Even if we exclude $279 million in special operating charges, NVIDIA's Operating Expenses in the last four quarters still exceeded Revenue by 4.6 percent.

However, positive Free Cash Flow, about $300 million in the last year, is an encouraging result.  Although Cash Flow from Operations is down almost 25 percent, NVIDIA has been able to slash Capital Spending even more.   

Since special charges decimated Net Income earlier this year, Cash Flow looks better in comparison.  This is reflected in the Accrual Ratio's drop over the last four quarters.


Value
Oct 2009
Jul 2009
Oct 2008
5-Yr Avg
P/E
N/A
N/A
13.2
25.8
P/E vs.

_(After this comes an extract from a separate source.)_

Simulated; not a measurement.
{"formula": "RbYO2", "space_group": "R-3m", "property": "doping limits", "method": {"name": "r²SCAN supercells of the charged native defects, at one k-point, corrected for their size, and set against HSE06's band edges", "program": "VASP 6.6.1, with our DFT code for the band edges and the permittivity, and pydefect 0.10.1 for the correction", "known_error": "Where two crystals' limits differed by 0.75 eV or more, the one with the lower value had reached the higher measured carrier density in 26 of 26 p-type pairs, mostly against three oxides, and 36 of 47 n-type ones, and in wide gaps the limits can be too hopeful by 0.7 eV or more."}, "notes": ["The limits are from vacancies of Rb, Y and O; interstitial Rb, Y and O; the antisites O on Rb, O on Y, Rb on O, Y on O, Y on Rb and Rb on Y. Net charges are in brackets, with any spin. With its electrons paired, each is taken at its usual charges, or, if it has none, at growing charges of both signs, up to one that is too great for it, and beyond 4 only as far as its ions' full charges lead. Unpaired electrons are tried where one of those states has a level for them. A listed state needn't be the defect's stable one anywhere in the gap, and at a high charge may include carriers that the host traps beside it. The supercell has 48 atoms, and its images lie 9.7 Å apart. There, at one mean-value k-point, away from Γ, VASP relaxed 62 defect structures with PBEsol, and then, with r²SCAN, each defect's best at each charge that it held. A relaxation stops, often at its first step in the second functional, once it is predicted to gain under 4 meV more in the first or 8 meV in the second, and that gain is counted. One that runs out of steps may have up to 50 meV left. The size correction (after Kumagai and Oba) uses a static permittivity of 9.9 to 16.1 by axis.", "A limit is the Fermi level at which the first of these native defects costs nothing, and says nothing of whether a dopant dissolves or is shallow.", "The remaining notes are on the crystal's structure and ground state.", "The gap in r²SCAN is typically 20 to 30% too narrow, by our tests."], "caution": "Some of these results are doubtful; see the notes after them.", "structure": {"cell": {"a": 3.482, "c": 19.517}, "sites": [["Rb", "3a", 0, 0, 0], ["Y", "3b", 0, 0, 0.5], ["O", "6c", 0, 0, 0.2253]], "relaxed_in": "r²SCAN", "starting_structure": "a calculated one from the Materials Project"}, "values": {"host_band_gap_eV": 5.16, "p_type_limit_above_valence_band_eV": 0.46, "n_type_limit_below_conduction_band_eV": 1.24, "growth_for_these_limits": "the best for each doping", "are_only_lower_bounds": true}, "ground_state": {"method": "r²SCAN", "program": "our DFT code", "energy_above_hull_meV_per_atom": 0, "magnetic_order": "none"}, "notes_on_the_results": {"notes": ["Aligned by the mean electrostatic potential, HSE06's valence-band top lies 0.74 eV below r²SCAN's, and its conduction-band bottom 0.28 eV above r²SCAN's, whose gap is 4.14 eV with the supercell's settings. The chemical potentials are bounded by the crystal's competing phases, calculated in our DFT code with r²SCAN at 0 K, and by O₂ at 1000 K and 1 bar, with free energies from CODATA and the NIST-JANAF tables. Any lower form of its own formula is ignored.", "p-type limit: 0.46 eV, counted from the valence-band top into the gap. With the Fermi level there, the O vacancy (2+) costs nothing. This is in the growth that favours p-type doping most, with chemical potentials, counted from the elements at 0 K, of −1.15 eV for Rb, −8.47 eV for Y and −1.10 eV for O, in equilibrium with O₂ gas at 1000 K and 1 bar and solid Rb₂O₂ from the Materials Project.", "In that growth, with the Fermi level at the valence-band top, the formation energies, in the order in which the donors would pin it, are −0.92 eV for the O vacancy (2+), −0.40 eV for Y on Rb (2+), 0.73 eV for Rb on O (3+), 2.09 eV for interstitial Y (3+), 6.06 eV for Y on O (5+), 6.22 eV for Y on O (4+, spin 1/2), 1.72 eV for the O vacancy (+, spin 1/2), 4.90 eV for Rb on O (2+, spin 1/2), 2.81 eV for interstitial Rb (+), 8.93 eV for Y on O (3+), 6.14 eV for interstitial Y (2+, spin 1/2), 4.88 eV for O on Y (+, spin 1), 11.82 eV for Y on O (2+, spin 1/2), 9.98 eV for Rb on O (+, spin 1) and 15.62 eV for Y on O (+). Around the O vacancy (2+), its 3 nearest Y (at first 2.31 Å away) move about 0.25 Å outwards.", "n-type limit: 1.24 eV, counted from the conduction-band bottom into the gap. With the Fermi level there, the Rb vacancy (−) costs nothing. This is in the growth that favours n-type doping most, with chemical potentials, counted from the elements at 0 K, of 0.00 eV for Rb, −3.25 eV for Y and −4.28 eV for O, in equilibrium with elemental Rb and solid Y₂O₃ from the Materials Project.", "In that growth, with the Fermi level at the conduction-band bottom, the formation energies, in the order in which the acceptors would pin it, are −1.24 eV for the Rb vacancy (−), −0.91 eV for the Y vacancy (3−), −0.50 eV for Rb on Y (2−), 0.44 eV for O on Rb (3−), 2.04 eV for O on Y (5−), 1.52 eV for interstitial O (2−), 3.27 eV for O on Y (4−, spin 1/2), 1.75 eV for O on Rb (2−, spin 1/2), 3.58 eV for O on Y (3−), 2.60 eV for the Y vacancy (2−, spin 1/2), 3.21 eV for Rb on Y (−, spin 1/2), 6.79 eV for O on Y (2−, spin 1/2), 3.44 eV for O on Rb (−), 3.45 eV for interstitial O (−, spin 1/2), 14.06 eV for Y on O (3−), 13.68 eV for Y on O (2−, spin 1/2), 10.29 eV for O on Y (−, spin 1) and 12.01 eV for Y on O (−). Where a defect costs more at a greater charge, by these energies it never takes that charge with the Fermi level in the gap. Around the Rb vacancy (−), its 6 nearest O (at first 2.91 Å away) move about 0.1 Å outwards, and its 6 nearest Rb (at first 3.48 Å away) move about 0.15 Å inwards.", "HSE06 often falls short in a gap this wide. DD-RSH-CAM, a hybrid whose exact exchange follows the crystal's screening in r²SCAN, puts the band edges 6.8 eV apart, by our DFT code and without spin–orbit coupling. In oxides that is often 0.5 eV or more too wide. With its edges in place of HSE06's, the same defects would give a p-type limit of 1.56 eV and an n-type limit of 1.78 eV. In our tests on four oxides and nitrides, published n-type limits lay within about 0.2 eV of DD-RSH-CAM's, and three p-type ones between the two hybrids'.", "O on Rb (+), O on Y (3+) and O on Y (2+) are left out, since each doesn't hold that charge here, and takes electrons from the valence band or from distant atoms. Rb on O (−) is left out, since it doesn't hold that charge here, and gives electrons to the conduction band or to distant atoms. Whether a defect holds a charge was tested only in PBEsol or r²SCAN, so a state that is left out might be held with the Fermi level between r²SCAN's band edge and HSE06's. The p-type limit lies beyond r²SCAN's own band edge, so such a state could pin the Fermi level sooner. A hole or an electron in a wide orbital that is made of a band's own states is taken to move with that band's edge from r²SCAN to HSE06. The formation energies above include that change, which is 0.28 eV for Rb on O (+, spin 1).", "A self-trapped hole in the perfect crystal, which isn't counted here, costs nothing with the Fermi level 0.51 eV above the valence-band top, so by this method it pins the Fermi level there first.", "Another form of this crystal is 2 meV per atom lower, so this one may be unstable to a distortion that this supercell can't hold."]}, "run_times": {"this_property": ["Our DFT code, r²SCAN single point (4 atoms, 196 k-points): 5 s on 4 vCPUs (AMD EPYC).", "Our DFT code, HSE06 single point with band energies (4 atoms, 81 k-points, bands at 2 k-points): 13 s on 16 vCPUs (AMD EPYC).", "Our DFT code, r²SCAN single point with band energies (4 atoms, 432 k-points, bands at 4 k-points): 6 s on 4 vCPUs (AMD EPYC).", "Our DFT code, r²SCAN DFPT Γ-point phonons, permittivity and Born charges with their ground state (4 atoms, 196 k-points, further k-points of its own for the field's response): 11 s on 4 vCPUs (AMD EPYC 9R45).", "pydefect, finite-size charge corrections, 98 runs: 2 to 3 s each on 4 vCPUs, summing to 3.3 min.", "Our DFT code, r²SCAN DFPT permittivity and Born charges with their ground state (4 atoms, 196 k-points, further k-points of its own for the field's response): 5 s on 4 vCPUs (Intel Xeon 6975P-C).", "Our DFT code, RPA@r²SCAN dielectric matrix at one q-point with its ground state (4 atoms, 16 k-points, 613 empty bands, 150 eV screening cutoff): 8 s on 4 vCPUs (Intel Xeon).", "Our DFT code, DD-RSH-CAM single point (4 atoms, 81 k-points): 11 s on 16 vCPUs (Intel Xeon).", "Our DFT code, DD-RSH-CAM's screened stand-in single point with band energies (4 atoms, 81 k-points, bands at 2 k-points): 17 s on 16 vCPUs (Intel Xeon).", "Its runs, timed or not, include those on the perfect crystal, and any on an element, but not those behind its hull of competing phases."]}}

S&P 500 P/E
N/A
N/A
0.9
1.6
PEG
N/A
N/A
0.3
N/A
Price/Revenue
2.4
2.5
1.2
3.0
Enterprise Value/Cash Flow (EV/CFO)
13.2
18.7
7.0
17.2
Gauge Score (0 to 25)
9
5
25
10

At the end of January, NVIDIA shares sold for $7.95.  The price rose to $12.93 by the end of July before slipping under $12 at the end of October.  Given the lack of profits, it was inevitable that the share price increase would cause the contrarian Value gauge to fall over the last year.  The valuation metrics involve Revenue and Cash Flow are the only ones relevant given the lack of trailing-year GAAP profits. 

NVIDIA shares were trading at $13 the last time we checked.


Overall
Oct 2009
Jul 2009
Oct 2008
5-Yr Avg
Gauge Score (0 to 100)
39
20
57
50


The recent revival in NVIDIA's performance was noted by each of our gauges, although the Growth reading is still dismal for the reasons discussed above.  The Overall score nearly doubled, but remains in weak-to-fair territory.

NVIDIA claims to be making great progress in finding new applications for GPUs, which would broaden its customer base.  The company has been able to take advantage of improved IT market conditions in the last three quarters, although we've seen reports that inventory adjustments throughout the supply chain contributed to the these conditions.

We are going to remain skeptical until the company can get through several quarters with positive earnings and without $100+ million special charges.  We do worry that NVIDIA is facing off against formidable and innovative competitors and that product quality issues from last year will have longer-term effects on the company's brand.



Full disclosure: Long NVDA at time of writing.